* Canadian bond prices climb
* Good demand for 30-year auction
By Claire Sibonney
TORONTO, March 21 (Reuters) - Canada’s growth-related currency was little changed against the U.S. dollar on Wednesday, lacking direction from flat U.S. equities and mixed data signals.
U.S. stocks - a barometer of risk appetite for currencies - failed to rise above recent highs and ended the day lower, hampered by losses in risk-associated sectors like energy and financials.
U.S. data did little to boost sentiment as home sales fell in February, but upward revisions to the prior month’s pace and the first yearly increase in prices in 15 months suggested the housing market recovery remained on track.

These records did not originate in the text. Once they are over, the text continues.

Computed values

DFT-PBE gives rhombohedral ordered CoGe0.25Si0.75 [R3, #146] (-1.5% biaxial strain in the (0001) plane) a volume of 11.1 Å³ per atom.
DFT-PBE gives monoclinic Ge2Ni3PdSi2 [Pm, #6] (-0.75% biaxial strain in the (010) plane) a volume of 13.6 Å³ per atom.
Experiment gives CdO4S (Pmn21) a volume of 12.12 Å³/atom (diffraction). TPSS predicts that tetragonal CdO4S [I-4, #82] has a volume of 19.0 Å³ per atom.
When unstrained O2Si (P3121) is measured, the volume is 12.58 Å³/atom (diffraction). DFT-PBE gives α-quartz O2Si (-0.5% biaxial strain in the (0001) plane) a volume of 13.3 Å³ per atom.
As measured, CdTe (F-43m) has a volume of 34.01 Å³/atom (diffraction). DFT-r2SCAN gives wurtzite CdTe a volume of 35.3 Å³ per atom.
DFT-PBEsol gives hexagonal CoCuIn2 [P-6m2, #187] (at 3 GPa) a volume of 15.8 Å³ per atom.
DFT-PBE gives monoclinic HfNbO8V2 [P2, #3] (spins alternating (001) planes) a volume of 12.5 Å³ per atom.
DFT (LDA) predicts that trigonal BInN2 [P3m1, #156] has a volume of 10.1 Å³ per atom.
AM05 predicts that LaLuO3 [P3m1] (+1.6% uniaxial strain along [0001]) has a volume of 14.3 Å³ per atom.
r2SCAN+D3(BJ) gives ScHO2 [P63/mmc] a volume of 10.0 Å³ per atom.
DFT-r2SCAN gives tetragonal AgC2ZnZr [I-4m2, #119] a volume of 18.9 Å³ per atom.
When Ag2C4N4S4Zn (C2/c) is measured, the volume is 19.50 Å³/atom (178 K, diffraction). DFT-PBEsol gives monoclinic Ag2C4N4S4Zn [C2/c, #15] a volume of 20.1 Å³ per atom.
Experimentally, unstrained CSi (P3m1) has a volume of 10.35 Å³/atom (diffraction). PET-MAD-S 1.6 (machine-learned potential) gives 14H-CSi (-0.8% uniaxial strain along [11-20]) a volume of 10.3 Å³ per atom.
MACE-MPA-0 (machine-learned potential) gives tetragonal Br4Cl2Li2Sn [I4/mmm, #139] a volume of 31.0 Å³ per atom.
PET-OMAD-S (machine-learned potential) predicts that orthorhombic Ag2AuSn3 [Fmm2, #42] (-1% uniaxial strain along [100]) has a volume of 21.1 Å³ per atom.
PBE+U predicts that hexagonal Cd2EuNb6Sn4 [P6/mmm, #191] has a volume of 22.1 Å³ per atom.
PET-MAD-S 1.6+D3(BJ) (machine-learned potential) gives trigonal ordered Hg0.5Zn0.5Te [P3m1, #156] (P3m1 order with 33% unlike pairs) a volume of 31.3 Å³ per atom.
Experimentally, ZrO2 (P42/nmc) has a volume of 11.16 Å³/atom (diffraction). rigid-ion Morse (force field) gives ZrO2 [P42/nmc] (remark: doubtful: this method may have relaxed the cell to another structure than the given one) a volume of 11.0 Å³ per atom.
DFT-PBEsol gives orthorhombic ordered Sn0.1Si0.4Ge0.5 [Imm2, #44] a volume of 22.5 Å³ per atom.
SevenNet-0+D3(BJ) (machine-learned potential) gives rhombohedral ordered In0.5Al1.5O3 [R3, #146] (+3% biaxial strain in the (11-20) plane) a volume of 9.9 Å³ per atom.
DFT-PBE gives trigonal AsGa3PSb [P3m1, #156] a volume of 25.2 Å³ per atom.
PBEsol+D3 gives orthorhombic AgAlSSe [I212121, #24] (-3% biaxial strain in the (001) plane) a volume of 21.7 Å³ per atom.
DFT-PBEsol gives rhombohedral AgKO6Ta2 [R32, #155] a volume of 12.4 Å³ per atom.
In experiments on unstrained Cl2Mg (P-3m1), the volume is 22.68 Å³/atom (diffraction). PBEsol+D3 predicts that tetragonal Cl2Mg [P42/mnm, #136] (-2% biaxial strain in the (001) plane) has a volume of 20.6 Å³ per atom.
PET-MAD-S 1.6 (machine-learned potential) gives tetragonal Ba2O6SnTi [P4/mmm, #123] a volume of 13.5 Å³ per atom.
DFT-PBEsol predicts that trigonal ordered Ga0.75Al0.25N [P3m1, #156] (+2.4% biaxial strain in the (10-10) plane) has a volume of 11.5 Å³ per atom.
PBE+D3(BJ) gives trigonal CuInP2Se6 [P-31c, #163] a volume of 22.7 Å³ per atom.
Measurements on unstrained O2Sn (P42/mnm) find a volume of 11.92 Å³/atom (diffraction). rigid-ion Morse (force field) gives rutile O2Sn (+1.2% biaxial strain in the (110) plane) a volume of 12.2 Å³ per atom.
DFT-r2SCAN gives orthorhombic H2NbSc [Pmmm, #47] (+1.6% uniaxial strain along [100]) a volume of 11.8 Å³ per atom.
Measurements on Hf (P63/mmc) find a volume of 22.35 Å³/atom (diffraction). DFT-r2SCAN gives hcp Hf a volume of 22.2 Å³ per atom.
DFT-r2SCAN gives trigonal ordered Sn0.25Ge0.5625Si0.1875 [P3m1, #156] a volume of 25.1 Å³ per atom.
DFT-PBEsol predicts that rhombohedral O6PbSrZr2 [R3m, #160] has a volume of 14.4 Å³ per atom.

“The data signals themselves have not provided an impetus for price action that would see the U.S. dollar break out of its range against many of the majors, including Canada,” said Jack Spitz, managing director of foreign exchange at National Bank Financial.

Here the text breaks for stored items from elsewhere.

Computed values

r²SCAN with HSE06 band edges gives F on O's site in Sr4AlNbO8 in P21/c (site 4e at 0.16 0.7 0.02) (remark: further charges may be stable) a number of unpaired electrons in the +1 charge state of 0.00 and a number of unpaired electrons in the 0 charge state of 1.
Experiment gives the (100) surface of Si (Fd-3m) a surface energy of 1.36 J/m² (diamond, single crystal, (100) face). DFT-r2SCAN predicts that a (100)-oriented surface of silicon (Si) (Si-terminated, with Si beneath) has a surface formation energy of 1.50 J/m2.
As measured, SiC (cubic, F-43m) has an ionisation energy of 7 eV (photoemission threshold). DFT-HSE06 predicts that the (100) surface of 3C-SiC in F-43m (ending in Si over C, from the bulk band edges) has an ionization energy of 6.81 eV.
r²SCAN with HSE06 band edges predicts that Cl on the O site in strontium gallate (SrGa2O4) in P21/c, #14 (site 4e at 0.15 0.24 0.08, in the growth that favours it most) has a defect formation energy at the valence band maximum (q = +1) of -1.68 eV and a defect formation energy at the valence band maximum (q = -1) of 6.64 eV.
DFT-r2SCAN predicts that the (110) LaCo4B4 surface in P42/n, #86 (terminated by half a layer of La, with B beneath) has a vacuum work function of 2.13 eV.
r²SCAN+U predicts that the (0001) CaFe2Sb2(PO4)6 surface in R-3, #148 (Fe-terminated, with 3 O beneath) has a local moment on the iron atoms nearest the surface of 3.80 μB.
r²SCAN+rVV10 gives C32H28MnO10 in P-1, #2 an exfoliation energy of 18.7 meV Å⁻², a per-atom exfoliation energy of 21 meV per atom, a single-layer ionisation potential of 4.10 eV and a monolayer electron affinity of 2.22 eV.
DFT-r2SCAN gives a substitutionally disordered alloy of Nb3Te0.75Pt0.25 in Pm-3n, #223 a mixing energy per atom (ΔE_mix) of 15.1 meV per atom, a regular solution parameter Ω of 0.322 eV per shared site, a crystal density of 9.73 g/cm³ and a volume expansion relative to Vegard's rule of 0.1 %.
r²SCAN with HSE06 band edges predicts that Zn on the Ag site in wurtzite-stannite Ag2ZnSiS4 (in the growth that favours it most) has a defect formation energy at the valence band maximum (q = +1) of -0.33 eV and a defect formation energy at the valence band maximum (q = -1) of 4.51 eV.
r²SCAN with HSE06 band edges gives Cr on the Cu site in wittichenite BiCu3S3 (site 4a at 0.06 0.17 0.6) a number of unpaired electrons in the +2 charge state of 3, a number of unpaired electrons in the +1 charge state of 4, a number of unpaired electrons in the 0 charge state of 5 and a number of unpaired electrons in the -1 charge state of 4.
r²SCAN+rVV10 with HSE06 band edges predicts that interstitial H in GeSiS3 in P21/c (in the growth that favours it most) has a defect formation energy at the valence band maximum (q = +1) of 0.19 eV, a defect formation energy at the valence band maximum (q = 0) of 1.86 eV and a defect formation energy at the valence band maximum (q = -1) of 2.86 eV.
DFT-r2SCAN predicts that a pair made of Al on the Ga site and C on the Ga site in gallium nitride (GaN) (remark: at or just beyond a band edge in HSE06) has an ε(+/0) − E_v of 2.48 eV.
DFT-HSE06 predicts that Cl on the S site in Y4N2S3 in Pnnm, #58 (site 4g at 0.3 0.8 0) (remark: further charges may be stable) has an ε(+/0) − E_v of 2.07 eV and an E_c − ε(+/0) of 0.05 eV.
DFT-r2SCAN gives the (100) surface of Y4C3 in I-43d (ending in half a plane of C over 2 Y) a vacuum work function of 2.55 eV.
r²SCAN with HSE06 band edges gives Li on Mg's site in beta-Mg2P2O7 in C2/m (remark: further charges may be stable) a zero-phonon line for electron capture in charge state 0 of 5.66 eV, a Franck–Condon shift for electron capture at charge 0 of 1.64 eV, a mean phonon energy E_ph for capture of an electron by the 0 charge state of 86 meV, a lower bound on the HR factor for electron capture at charge 0 of 19.0, a classical nonradiative multiphonon (NMP) barrier for electron capture in charge state 0 of 2.47 eV and a luminescence peak if a centre of charge 0 captures an electron radiatively of 4.02 eV.
DFT-HSE06 gives a pair made of P on the Si site and P on the Si site in zircon (ZrSiO4) (remark: some electrons of P_Si–P_Si(-4) may be the host's own; P_Si–P_Si(-4) may not be converged; shallow levels aren't counted) a lower limit of the stable charge-state range of -4 e.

“The market is reacting to the lack of influences coming from the typical drivers.”
The currency gave back early gains from an overnight bounce after Greece rubber-stamped a second 130 billion euro ($172.15 billion) rescue, previously approved by the International Monetary Fund and Greece’s euro zone partners, to keep the debt-choked country afloat through 2014.

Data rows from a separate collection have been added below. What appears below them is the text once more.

First-principles data

| compound | symmetry | case | method | remark | result | observed |
|---|---|---|---|---|---|---|
| B2 ScAg | Pm-3m | +2% uniaxial strain along [001] | DFT-r2SCAN | - | phonon-limited in-plane resistivity ρ_ab at 300 K 19.36 micro-ohm cm; phonon resistivity ρ_ph parallel to c at T = 300 K 19.80 micro-ohm cm; λ_e-ph 0.385; 300 K electron mean free path 5.312 nm | - |
| tungsten titanium carbide WTiC | I-4m2 | - | DFT-PBEsol | - | phonon-limited in-plane resistivity ρ_ab at 300 K 43.54 micro-ohm cm; phonon resistivity ρ_ph parallel to c at T = 300 K 48.63 micro-ohm cm; λ_e-ph 0.391; 300 K electron mean free path 3.654 nm | - |
| delta′-niobium nitride | - | - | DFT-r2SCAN | - | phonon-limited in-plane resistivity ρ_ab at 300 K 19.63 micro-ohm cm; phonon resistivity ρ_ph parallel to c at T = 300 K 15.67 micro-ohm cm; λ_e-ph 0.184; 300 K electron mean free path 15.44 nm | NbN (phase not stated): resistivity 60 μΩ cm (300 K, prepared by powder nitridation), resistivity 58 μΩ cm, electron–phonon coupling constant 0.95 (femtosecond pump-probe reflectivity) |
| hcp cadmium | - | - | DFT-r2SCAN | - | phonon-limited in-plane resistivity ρ_ab at 300 K 9.342 micro-ohm cm; phonon resistivity ρ_ph parallel to c at T = 300 K 13.46 micro-ohm cm; λ_e-ph 0.596; 300 K electron mean free path 12.88 nm | resistivity 6.87 μΩ cm (single crystal, in the basal plane, 298 K), resistivity 7.73 μΩ cm (along c, 273 K), electron–phonon coupling constant 0.38 (by McMillan's formula, inverted McMillan formula from Tc and the Debye temperature) |
| niobium titanium carbide NbTi2C3 | P-3m1 | - | DFT-PBEsol | - | phonon-limited in-plane resistivity ρ_ab at 300 K 19.60 micro-ohm cm; phonon resistivity ρ_ph parallel to c at T = 300 K 15.76 micro-ohm cm; λ_e-ph 0.471; 300 K electron mean free path 7.296 nm | - |
| tantalum tungsten silicide TaWSi4 | P4/mmm | - | DFT-PBEsol | - | phonon-limited in-plane resistivity ρ_ab at 300 K 11.19 micro-ohm cm; phonon resistivity ρ_ph parallel to c at T = 300 K 39.72 micro-ohm cm; λ_e-ph 0.183; 300 K electron mean free path 15.78 nm | - |
| tantalum titanium carbide TaTiC2 | P4/mmm | (1,1) superlattice | DFT-r2SCAN | - | phonon-limited in-plane resistivity ρ_ab at 300 K 15.92 micro-ohm cm; phonon resistivity ρ_ph parallel to c at T = 300 K 14.26 micro-ohm cm; λ_e-ph 0.530; 300 K electron mean free path 6.423 nm | - |
| D022 hafnium trialuminide | - | - | DFT-PBEsol | - | phonon-limited in-plane resistivity ρ_ab at 300 K 9.591 micro-ohm cm; phonon resistivity ρ_ph parallel to c at T = 300 K 10.30 micro-ohm cm; λ_e-ph 0.202; 300 K electron mean free path 16.36 nm | - |
| C16 Zr2Ni | I4/mcm | on the lattice of Zr2Si | DFT-PBEsol | - | phonon-limited in-plane resistivity ρ_ab at 300 K 89.25 micro-ohm cm; phonon resistivity ρ_ph parallel to c at T = 300 K 101.5 micro-ohm cm; λ_e-ph 0.762; 300 K electron mean free path 1.852 nm | - |
| Be (beryllium) | P63/mmc | - | DFT-PBEsol | doubtful | phonon-limited in-plane resistivity ρ_ab at 300 K 3.112 micro-ohm cm | resistivity 3.21 μΩ cm (in the basal plane, 293 K, critical evaluation of published data) |
| body-centered cubic rubidium | - | biaxially strained by +1.6% in the (111) plane | DFT-r2SCAN | - | phonon-limited in-plane resistivity ρ_ab at 300 K 5.892 micro-ohm cm; phonon resistivity ρ_ph parallel to c at T = 300 K 5.517 micro-ohm cm; λ_e-ph 0.109; 300 K electron mean free path 46.84 nm | unstrained Rb (Im-3m): resistivity 12.5 μΩ cm (DC) |
| rock-salt lanthanum monosulfide | Fm-3m | biaxially strained by +3% in the (001) plane, cell otherwise fixed | DFT-r2SCAN | - | phonon-limited in-plane resistivity ρ_ab at 300 K 26.67 micro-ohm cm; phonon resistivity ρ_ph parallel to c at T = 300 K 21.69 micro-ohm cm; λ_e-ph 0.520; 300 K electron mean free path 4.978 nm | unstrained LaS (Fm-3m): resistivity 25 μΩ cm (295 K); unstrained LaS (cubic, Fm-3m): resistivity 25 μΩ cm |
| 4H-silver | - | at a pressure of 2.5 GPa | DFT-PBEsol | - | phonon-limited in-plane resistivity ρ_ab at 300 K 1.783 micro-ohm cm; phonon resistivity ρ_ph parallel to c at T = 300 K 1.648 micro-ohm cm; λ_e-ph 0.127; 300 K electron mean free path 50.34 nm | Ag (Fm-3m) at ambient pressure: resistivity 1.63 μΩ cm (293 K), electron–phonon coupling constant 0.1 (empirical, from tunnelling, Tc and specific heat); Ag (fcc, Fm-3m) at ambient pressure: resistivity 1.6 μΩ cm (293 K) |
| 211 MAX phase AlNb2C | - | - | DFT-r2SCAN | - | phonon-limited in-plane resistivity ρ_ab at 300 K 11.81 micro-ohm cm; phonon resistivity ρ_ph parallel to c at T = 300 K 59.93 micro-ohm cm; λ_e-ph 0.345; 300 K electron mean free path 8.960 nm | resistivity 39 μΩ cm (295 K) |
| B11 AgZr | P4/nmm | - | DFT-PBEsol | - | phonon-limited in-plane resistivity ρ_ab at 300 K 14.11 micro-ohm cm; phonon resistivity ρ_ph parallel to c at T = 300 K 15.89 micro-ohm cm; λ_e-ph 0.269; 300 K electron mean free path 9.205 nm | - |
| L12 Pd3Ti | - | uniaxially strained by +0.8% along [001] | DFT-PBEsol | - | phonon-limited in-plane resistivity ρ_ab at 300 K 12.15 micro-ohm cm; phonon resistivity ρ_ph parallel to c at T = 300 K 11.48 micro-ohm cm; λ_e-ph 0.068; 300 K electron mean free path 43.15 nm | - |
| Ta-W compound TaW2 | P-3m1 | - | DFT-r2SCAN | - | phonon-limited in-plane resistivity ρ_ab at 300 K 4.324 micro-ohm cm; phonon resistivity ρ_ph parallel to c at T = 300 K 4.362 micro-ohm cm; λ_e-ph 0.191; 300 K electron mean free path 22.32 nm | - |
| 3R-CaSi2 | R-3m | at 1 GPa | DFT-PBEsol | - | phonon-limited in-plane resistivity ρ_ab at 300 K 39.08 micro-ohm cm; phonon resistivity ρ_ph parallel to c at T = 300 K 26.96 micro-ohm cm; λ_e-ph 0.166; 300 K electron mean free path 13.41 nm | CaSi2 (3-layer polytype, R-3m) at ambient pressure: resistivity 33.2 μΩ cm (polycrystal, 273 K) |
| Ti-Cd compound TiCd | P4/nmm | biaxially strained by +3% in the (001) plane, cell otherwise fixed | DFT-PBEsol | - | phonon-limited in-plane resistivity ρ_ab at 300 K 29.26 micro-ohm cm; phonon resistivity ρ_ph parallel to c at T = 300 K 34.55 micro-ohm cm; λ_e-ph 0.448; 300 K electron mean free path 6.934 nm | - |
| hcp yttrium | P63/mmc | - | DFT-r2SCAN | - | phonon-limited in-plane resistivity ρ_ab at 300 K 90.01 micro-ohm cm; phonon resistivity ρ_ph parallel to c at T = 300 K 36.78 micro-ohm cm; λ_e-ph 0.713; 300 K electron mean free path 1.975 nm | resistivity 72.5 μΩ cm (in the basal plane, 295 K, handbook value), resistivity 34.6 μΩ cm (hcp, along c, 300 K), electron–phonon coupling constant 0.3 (α) |
| merenskyite (palladium ditelluride) | - | at a pressure of 2 GPa | DFT-PBEsol | - | phonon-limited in-plane resistivity ρ_ab at 300 K 14.60 micro-ohm cm; phonon resistivity ρ_ph parallel to c at T = 300 K 17.50 micro-ohm cm; λ_e-ph 0.483; 300 K electron mean free path 8.825 nm | PdTe2 (CdI2 type, P-3m1) at ambient pressure: resistivity 60 μΩ cm (ceramic, 300 K, electrical resistivity); PdTe2 (P-3m1) at ambient pressure: electron–phonon coupling constant 0.59 (polycrystal, by McMillan's formula, McMillan formula with mu* = 0.13); PdTe2 (hexagonal layered P-3m1) at ambient pressure: resistivity 24 μΩ cm (single crystal, in the basal plane, 300 K, four-probe electrical resistivity) |
| zirconium titanium nitride Zr2TiN3 | P-3m1 | - | DFT-PBEsol | - | phonon-limited in-plane resistivity ρ_ab at 300 K 17.41 micro-ohm cm; phonon resistivity ρ_ph parallel to c at T = 300 K 15.09 micro-ohm cm; λ_e-ph 0.689; 300 K electron mean free path 4.965 nm | - |
| WTa2CN2 | P-6m2 | - | DFT-r2SCAN | doubtful | phonon-limited in-plane resistivity ρ_ab at 300 K 69.63 micro-ohm cm; phonon resistivity ρ_ph parallel to c at T = 300 K 417.9 micro-ohm cm; λ_e-ph 0.466; 300 K electron mean free path 5.046 nm | - |
| Rh-Ag compound RhAg | P3m1 | - | DFT-PBEsol | - | phonon-limited in-plane resistivity ρ_ab at 300 K 11.36 micro-ohm cm; phonon resistivity ρ_ph parallel to c at T = 300 K 17.14 micro-ohm cm; λ_e-ph 0.291; 300 K electron mean free path 7.624 nm | - |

The news helped the Canadian dollar rebound after worries about a slowdown in demand from top metals consumer China pushed the currency to a near two-week low on Tuesday.
The Canadian dollar ended the North American session at C$0.9923 versus the U.S. dollar, or $1.0078, slightly weaker than Tuesday’s North American session close at C$0.9918 versus the U.S. dollar, or $1.0083.
Investors will look to manufacturing data in Europe on Thursday. They remain wary of another flare-up in the euro-zone debt crisis, with the Italian government set to clash with unions over employment law reforms.
Canadian retail sales for February and weekly U.S. jobless claims are also in focus for the next trading day.
“As we saw yesterday, there was fairly significant overhead (U.S. dollar) resistance on the break of C$0.9940,” added Spitz, noting that the market bias still appears to be Canadian-dollar positive.
“It attracted a lot of fresh players into the market to sell dollar/Canada as it had traded and trended toward the convergence of the 50- and 200-day moving averages, which is just below par at C$0.9990.”
The slow grind upward of the economy in the United States - Canada’s largest trading partner - has helped the Canadian dollar outperform most major currencies in recent weeks, including its commodity cousins, the Australian and New Zealand dollars.
Canadian bond prices were higher across the curve. The two-year bond was up 3 Canadian cents to yield 1.281 percent. The 10-year bond added 37 Canadian cents to yield 2.240 percent.
At the long end of the curve, the Bank of Canada’s C$1.4 billion auction of 30-year bonds was also met with healthy appetite, producing an average yield of 2.793 percent.
This compares with a much higher average yield on 30-year benchmark U.S. Treasuries, which hit an intraday peak of 3.47 percent.
The more-than-60-basis-point spread between U.S. and Canadian 30-year bonds is at the widest since August, noted Adam Button, currency analyst at ForexLive in Montreal, noting that the 10-years trade generally in tandem.
“The difference reflects questions about U.S. long-term debt sustainability and inflation,” he said.